Though I haven't confirmed this, it seems that Boycott from Within are basically constructed of two major groups, Anarchists Against the Wall and the Coalition of Women for Peace. There are other independents, such as myself, but the demographics, in the theatre, were very obvious; Ashkenazi, well educated, English-speaking, with an unusually high percentage of gay men and women. Ages range between late 20's to late 80's, which I personally found encouraging- I wouldn't want to think that the fight for human rights can be marginalized as a "student revolt".
What does all this data mean? Right now, we are a core of "extreme" Israeli Left. The Anarchists (typically young men), who dare to travel across the "green line" and the Feminists (typically older women) that dare to question the need for civil militarism. Fluent English is evidence of their education. The fact that we were a landslide Ashkenazi majority is evidence of the social apartheid within Israel, that still subtly separates black and white Jews.
Who isn't Boycott from Within?
As the debates were unfolding, it was interesting to see the process of alienation some participants went through, as they realized they don't want to join this initiative. Though I can only speak for myself, I'm pretty sure the signed members will welcome anyone who wishes to join.
The first to leave was a psuedo-left-wing Zionist, that somehow stumbled into the Almidan theatre, on the wrong day. He got knocked out in the first round, in the short Q&A that was held after Kleins lecture. Typically, he didn't ask a question, but loudly lectured Klein on her "historical inaccuracies" and told her she only blames Israel and the usual Zionist drivel. When he later interrupted her answer to someone else's question, he was hissed down by the rest of us. Typically again, he chose to demonstratively and conspicuously walk out of the room. And typically of a Zionist, again, he stopped at the bar for a cup of coffee, before drinking it and walking out.
The second type of people that probably will not be joining us in a boycott from within, seem to be basically confused about the issues and generally uninformed.

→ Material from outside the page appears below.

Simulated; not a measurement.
{"formula": "Al2(B3O7)(OH)", "space_group": "Pnma", "property": "surface energy and band edges", "of": {"face": "(0 1 1)", "termination": "Al, with H at 0.10 Å beneath it as cut"}, "method": {"name": "r²SCAN on a slab, with HSE06 for the band edges that are marked so", "program": "dft", "known_error": "In our tests on ten faces, ionisation energies were on average 0.4 eV off in HSE06 and 0.8 in r²SCAN, and up to 1.1 and 1.7 too low (MgO), and seven faces' affinities 0.3 and 0.4 eV off on average, and up to 0.9 and 1.2; the surface energy is untested."}, "notes": ["The band edges are the crystal's own, and leave out the face's states in the gap.", "The cut breaks 7.7 Al–O (1.75 to 1.87 Å) bonds per nm², besides 3.9 H···O (2.16 Å) hydrogen bonds, for the two new faces together.", "The slab is bare and stoichiometric. A learned potential (PET-OMat) chose its cut and starting positions, from which r²SCAN relaxed it, with its middle held. A reconstruction may have been missed.", "The remaining notes are on the crystal's structure and ground state.", "The gap in r²SCAN is typically 20 to 30% too narrow, by our tests."], "caution": "Some of these results are doubtful; see the notes after them.", "values": {"surface_energy_J_per_m2": 1.07, "ionisation_energy_eV": 8.74, "electron_affinity_eV": 2.55, "ionisation_energy_hse06_eV": 9.59, "electron_affinity_hse06_eV": 2.32, "gap_at_face_eV": 5.0, "filled_surface_states_above_valence_top_eV": 1.19, "tensile_surface_stress_averaged_over_directions_N_per_m": 1.7, "outer_atoms_move_out_from_slab_middle_A": {"Al": -1.11}}, "structure": {"cell": {"a": 7.526, "b": 10.529, "c": 8.831}, "sites": [["Al", "8d", 0.0603, 0.1147, 0.067], ["H", "4c", 0.3255, 0.25, 0.3126], ["B", "4c", 0.2674, 0.25, 0.8356], ["B", "8d", 0.2442, 0.0187, 0.7964], ["O", "4c", 0.178, 0.25, 0.9699], ["O", "4c", 0.4252, 0.25, 0.3815], ["O", "8d", 0.1179, 0.007, 0.9104], ["O", "8d", 0.1858, 0.6386, 0.2659], ["O", "8d", 0.2055, 0.0824, 0.2168]], "relaxed_in": "r²SCAN", "starting_structure": "a measured one from the Crystallography Open Database", "slab": {"atoms": 168, "thickness_A": 20.3, "surface_cell": {"a": 7.53, "b": 13.74, "gamma": 90.0}}}, "ground_state": {"method": "r²SCAN", "program": "dft", "energy_above_hull_meV_per_atom": 1, "magnetic_order": "none"}, "notes_on_the_results": {"notes": ["Relaxing forms new H–O bonds of 0.97 Å.", "It moves H atoms by up to 1.5 Å, so the values are of a face that has rearranged, and may no longer end as it was cut.", "The gap is wider than any in our tests, so the band edges may be off by more than in those."]}, "run_times": {"this_property": ["The learned potential PET-OMat, first guess at the structure, which DFT may not use (56 atoms): 13 s on 4 vCPUs (AMD EPYC).", "The learned potential PET-OMat, screening and relaxations of candidate slabs, 4 runs: from 4.7 min (at most 128 atoms, 1 face) to 22 min (at most 200 atoms, 6 faces) on 16 vCPUs (AMD EPYC), summing to 51 min.", "r²SCAN relaxation in a fixed cell (112 atoms, 4 k-points, cell with vacuum, 7 steps): 1.7 min on 16 vCPUs (AMD EPYC).", "r²SCAN single point, 2 runs: 30 s (56 atoms, 24 k-points) and 2.0 min (112 atoms, 6 k-points, cell with vacuum) on 4 vCPUs.", "r²SCAN relaxation in a fixed cell, 5 runs (cell with vacuum): from 39 s (112 atoms, 6 k-points, 9 steps) to 2.4 min (168 atoms, 6 k-points, 7 steps) on 16 vCPUs, summing to 7.0 min.", "r²SCAN single point, 9 runs: from 14 s (112 atoms, 2 k-points, cell with vacuum) to 46 s (168 atoms, 6 k-points, cell with vacuum) on 16 vCPUs, summing to 4.1 min.", "r²SCAN single point (56 atoms, 18 k-points): 39 s on 4 vCPUs (Intel Xeon).", "r²SCAN single point with band energies, 3 runs (168 atoms, 6 k-points, bands at 14 k-points, cell with vacuum): 55 s to 2.4 min each on 16 vCPUs, summing to 4.5 min.", "r²SCAN single point with band energies, 2 runs (56 atoms, bands at 1 k-point): 36 s (8 k-points) and 40 s (12 k-points) on 4 vCPUs (Intel Xeon).", "HSE06 single point with band energies (56 atoms, 8 k-points, bands at 1 k-point): 32 s on 16 vCPUs (Intel Xeon).", "HSE06 single point, 3 runs (112 atoms, cell with vacuum): from 57 s (2 k-points) to 3.3 min (4 k-points) on 16 vCPUs, summing to 6.3 min.", "Together these used 20 vCPU-hours.", "These runs were for 3 cuts of its faces together."]}}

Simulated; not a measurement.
{"formula": "LiUNpSe4", "space_group": "Imma", "property": "orbital make-up of the electronic states", "method": {"name": "r²SCAN+rVV10, with Löwdin's projections of the states", "program": "our DFT code", "known_error": "In our tests on 61 crystals, our DFT code and VASP agreed within 0.05 eV on a centre and 1 point on a share nine times in ten, but another choice of orbitals often changes a share by 10 to 60% of itself, and typically moves a centre by 0.1 eV, or by 0.3 for an early metal's d and 0.7 for a metal's p."}, "notes": ["Our DFT code projects the states on free atoms' orbitals, made orthogonal by Löwdin's method, and our own script averages over energy, so counts and shares are approximate.", "The remaining notes are on the crystal's structure and ground state.", "A partly filled 5f shell has several states in r²SCAN, and a calculation can end in one that is up to 0.1 eV per atom above the lowest, with another gap and another ranking of the magnetic orders.", "The ground state's moments on uranium and neptunium are the spins alone, without the orbital moments that spin–orbit coupling brings. The real moments on uranium and neptunium, and their order, may be quite different, or they may vanish.", "r²SCAN puts the filled 5f levels of uranium and neptunium too high and the empty ones too low, which can close a gap, and then makes its magnetic order unreliable.", "r²SCAN+rVV10 can give a metal moments that are too large, or that the real one lacks, and can choose the wrong order."], "values": {"filled_shells": null, "shares_at_the_fermi_level_percent": null}, "structure": {"cell": {"a": 8.342, "b": 8.339, "c": 11.743}, "sites": [["Li", "4e", 0, 0.25, 0.6217], ["U", "4c", 0.25, 0.25, 0.25], ["Np", "4a", 0, 0, 0], ["Se", "8h", 0, 0.0149, 0.2479], ["Se", "8i", 0.2427, 0.25, 0.0091]], "relaxed_in": "r²SCAN+rVV10", "starting_structure": "a calculated one from the Alexandria database"}, "ground_state": {"method": "r²SCAN+rVV10", "program": "our DFT code", "energy_above_hull_meV_per_atom": 38, "magnetic_order": "ferromagnetic"}, "notes_on_the_results": {"notes": ["A run for this analysis departs from the ground state's: the energy differs by over 25 meV per atom. So one of the two isn't converged, or they are in different states. For that reason its figures, which follow, don't count as the crystal's values. Filled states per atom, of the shells that this analysis covers, with their centre, and in brackets their mean energies around the 10% and the 90% mark: U 6d, 2.3 electrons at −4.51 eV (−13.01 to −2.28); U 5f, 2.9 electrons at −1.07 eV (−2.66 to −0.39); Np 6d, 2.0 electrons at −4.34 eV (−12.94 to −2.29); Np 5f, 4.1 electrons at −0.92 eV (−2.38 to −0.45); Se 4p, 4.5 electrons at −2.97 eV (−4.13 to −2.07). Energies are from the Fermi level, and states are counted down to −12 eV, or −17 for U 6d, Np 6d and Se 4p. A shell may have gaps between its marks, and a little weight in a distant band can pull either one far out. The d shells of U and Np are wide enough to take in part of their neighbours' states, so their counts can be too high. In reality the 5f states of U and Np are much changed by spin–orbit coupling and by correlation, which are left out, so their figures are only a rough guide.", "A run for this analysis departs from the ground state's: the energy differs by over 25 meV per atom. So one of the two isn't converged, or they are in different states. For that reason its figures, which follow, don't count as the crystal's values. States at the Fermi level, per eV and per atom of each element: U 6d 0.014, U 5f 0.660, Np 6d 0.095, Np 5f 0.303 and Se 4p 0.037. So the states there are 1% U 6d, 53% U 5f, 8% Np 6d, 24% Np 5f, 12% Se 4p and 2% in other orbitals. The d shell of Np is wide enough to take in part of its neighbours' states, so its share can be too high. All the states, of both spins, per eV and atom: 0.178 at the Fermi level. Below it they average 0.115 over 0.3 eV and 0.571 over 1.5 eV, and above it 0.332 and 0.997. Within 1.5 eV of the Fermi level, and averaged over about 0.1 eV, that density is highest (2.34) at +1.45 eV. Unaveraged, it is under 0.002, as in a gap or a very light band, from about −1.73 to −1.23 eV. In reality the 5f states of U and Np are much changed by spin–orbit coupling and by correlation, which are left out, so their figures are only a rough guide.", "The remaining notes are on the crystal's structure and ground state.", "Spin–orbit coupling takes the ground state's density of states at the Fermi level from 0.18 to 0.24 per eV per atom."]}, "run_times": {"this_property": ["Our DFT code, r²SCAN+rVV10 single point with density of states (14 atoms, 6×6×6 k-mesh, 11×11×11 k-mesh for the density of states, spin-polarised): 6.0 min on 16 vCPUs (AMD EPYC).", "Our DFT code, r²SCAN+rVV10 single point with density of states (14 atoms, 9×9×9 k-mesh, 11×11×11 k-mesh for the density of states, spin-polarised): 56 min on 32 vCPUs (Intel Xeon).", "Our DFT code, r²SCAN+rVV10 single point with density of states, with its SCF unconverged (14 atoms, 9×9×9 k-mesh, 11×11×11 k-mesh for the density of states, spin-polarised): 8.9 min on 16 vCPUs (AMD EPYC).", "Together these used 34 vCPU-hours."]}}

Strange questions were raised, like "how am I suppose to boycott Israeli products?"
Conclusions of the First Boycott from Within Meeting
Since the question did arise, I guess it's a good time to address the aims of the movement. Obviously we can't boycott ourselves- that would be suicide. What we are doing (other than standing in solidarity with Palestinians) is asking the world to help us from ourselves, on one hand, but also showing the world that there are Israelis who are asking for the boycott. We see it as a tool to creating a better future for ourselves, one that includes all the inhabitants of Palestine.

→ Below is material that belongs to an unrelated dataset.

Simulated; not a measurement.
{"formula": "Cu(OH)Cl", "space_group": "P2_1/c", "property": "relaxed structure and formation energy", "method": {"name": "r²SCAN+rVV10", "program": "dft", "known_error": "On layered crystals in our tests, it missed measured formation enthalpies by 0.08 eV per atom and volumes by 1.9% on average. Its competing phases and elements may have used one too. Put on one zero, their energies agreed within 0.13 meV per atom in nine of ten, but about one magnetic run in fifty ended in another state."}, "notes": ["The hull is built from a list of measured and predicted phases of these elements, in the same method. Most of those were relaxed by a learned potential and then loosely by DFT, which in a few left the potential's cell as it was.", "In our tests the cohesive energies of 22 transition metals missed by 0.4 eV per atom on average, and a compound carries its elements' errors in proportion.", "The formation energy leaves out zero-point energy, which matters with so much hydrogen.", "The formation energy is relative to fcc Cu, O₂ molecules, H₂ molecules and Cl₂ molecules.", "The relaxed crystal is itself among the listed phases, one from the Materials Project.", "Its gap is called direct or indirect in the zone of the magnetic cell, which is twice as large as the crystal's primitive cell and folds its bands.", "Without a U, the gap in r²SCAN+rVV10 of a compound with moments on an open d shell can be several times too narrow.", "r²SCAN+rVV10 can choose the wrong magnetic order, or give one to a crystal that really has none."], "caution": "Some of these results are doubtful; see the notes after them.", "structure": {"cell": {"a": 6.196, "b": 6.619, "c": 5.525, "beta": 117.81}, "sites": [["Cu", "4e", 0.0294, 0.117, 0.2796], ["O", "4e", 0.1199, 0.6465, 0.9667], ["H", "4e", 0.2976, 0.6612, 0.0635], ["Cl", "4e", 0.3154, 0.0884, 0.1332]], "relaxed_in": "r²SCAN+rVV10", "before_relaxation": {"source": "a calculated one from the Materials Project", "space_group": "P2_1/c", "cell": {"a": 6.009, "b": 6.827, "c": 5.674, "beta": 114.38}, "sites": [["Cu", "4e", 0.0114, 0.1215, 0.2708], ["O", "4e", 0.1219, 0.6387, 0.9449], ["H", "4e", 0.3013, 0.6405, 0.006], ["Cl", "4e", 0.3155, 0.0931, 0.1298]]}}, "values": {"formation_energy_eV_per_atom": -0.921, "energy_above_hull_meV_per_atom": 0, "cohesive_energy_eV_per_atom": 3.58, "band_gap_eV": 0.93, "gap_is_direct": false, "least_direct_gap_eV": 0.98, "density_g_per_cm3": 3.84, "volume_Å3_per_atom": 12.52, "magnetic_order": "antiferromagnetic", "kind_of_order_is_decided_in_this_method": true, "net_moment_μB_per_formula_unit": 0.0, "dimensions_of_bonding": 2, "is_polar": false, "nearest_neighbours_Å": {"O–H": 0.98, "Cu–O": 1.97, "H–Cl": 2.25}, "neighbours": {"Cu": "3 O (1 at 1.97, 1 at 2.00 and 1 at 2.02 Å) and 3 Cl (1 at 2.27, 1 at 2.66 and 1 at 2.74 Å) [CuO₃Cl₃ octahedron, uneven bonds, angles 78 to 109°]", "O": "1 H at 0.98 Å and 3 Cu (1 at 1.97, 1 at 2.00 and 1 at 2.02 Å)", "H": "1 O at 0.98 Å, facing 1 Cl at 2.25 Å (O–H···Cl 158°)", "Cl": "1 H at 2.25 Å (bonded to another atom) and 3 Cu (1 at 2.27, 1 at 2.66 and 1 at 2.74 Å)"}, "shortest_distances_of_other_pairs_Å": {"Cu–Cu": 3.05}, "lowest_mixture_of_other_formulas": [{"formula": "Cu2(OH)3Cl", "space_group": "Pnma", "share_of_atoms": 0.75, "formation_energy_eV_per_atom": -0.949, "structure_is_from": "the Materials Project"}, {"formula": "CuCl2", "space_group": "C2/m", "share_of_atoms": 0.25, "formation_energy_eV_per_atom": -0.804, "structure_is_from": "the Materials Project"}], "energy_above_that_mixture_meV_per_atom": -7}, "measured": ["Measured: band gap 2.4 eV (monoclinic Phase-I, powder, UV/Vis absorption).", "Measured on Cu2Cl2(OH)2 (hexagonal): density 3.78 g/cm³.", "Measured: optical gap 2.4 eV (roughly, taking the absorption edge as indirect, at room temperature, by optical absorption, on a powder).", "Measured: volume 12.85 Å³/atom (diffraction)."], "notes_on_the_results": {"notes": ["DFT reaches this structure both by itself and after a learned potential has taken the relaxation's first steps. No distortion of lower symmetry was looked for, except any that an order of spins or orbitals brings, so the crystal may be unstable against one.", "The strongest bonds, judged by their lengths, form layers, and the shortest contact between those is H–Cl at 2.25 Å. Between atoms other than H it is O–Cl at 3.17 Å.", "Learned potentials relaxed some other structures of this formula and put them higher, and DFT didn't calculate them, so one may still be lower.", "In its magnetic order, a distortion shifts atoms by up to 0.01 Å, which is averaged out in the structure that is given."]}, "run_times": {"relaxation_and_ground_state": ["r²SCAN+rVV10 single point, 3 runs (16 atoms): from 6 s (90 k-points, light settings) to 15 s (48 k-points, spin-polarised) on 4 vCPUs (AMD EPYC), summing to 36 s.", "r²SCAN+rVV10 single point, 17 runs (spin-polarised): from 5 s (16 atoms, 90 k-points, light settings) to 14 s (32 atoms, 63 k-points, light settings) on 16 vCPUs (AMD EPYC), summing to 2.6 min.", "r²SCAN+rVV10 relaxation, 8 runs (spin-polarised): from 9 s (16 atoms, 48 k-points, 2 steps) to 49 s (32 atoms, 45 k-points, 8 steps) on 16 vCPUs (AMD EPYC), summing to 2.8 min.", "r²SCAN+rVV10 single point with band energies, 2 runs (32 atoms, 90 k-points, spin-polarised): 26 s (bands at 15 k-points) and 46 s (bands at 197 k-points) on 16 vCPUs (AMD EPYC).", "Together these used 1.8 vCPU-hours."]}}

The Second conclusion is more global. It's very important to create a positive BDS movement. As Klein put it, at the meeting; A boycott is a negative action, thus we must conduct ourselves in a positive manner, embodying anti-racism and inclusiveness.
Though the Boycott from Within statement is that of passive support for the Palestinian call, the past few days have revealed to me, a more active entity. My inbox is full of information from the mailing list. Calls for action, letter writing, and information about the spreading of the boycott. Also, at the meeting there was some talk about spreading the word within Israel. Although that's not a goal I'd personally aim my efforts at, it's a good, proactive thought and as such, very welcome in my opinion.
There's plenty of work to do, as the group has yet to completely solidify its goals and statements, but I truly felt good energy at the meeting. The obvious hard core are capable and determined people and there was mutual respect between "leaders" and "group". Though there was a stage/audience dynamic, it was very much an open debate; People spoke, asked questions, expressed concerns... It almost felt like a democracy.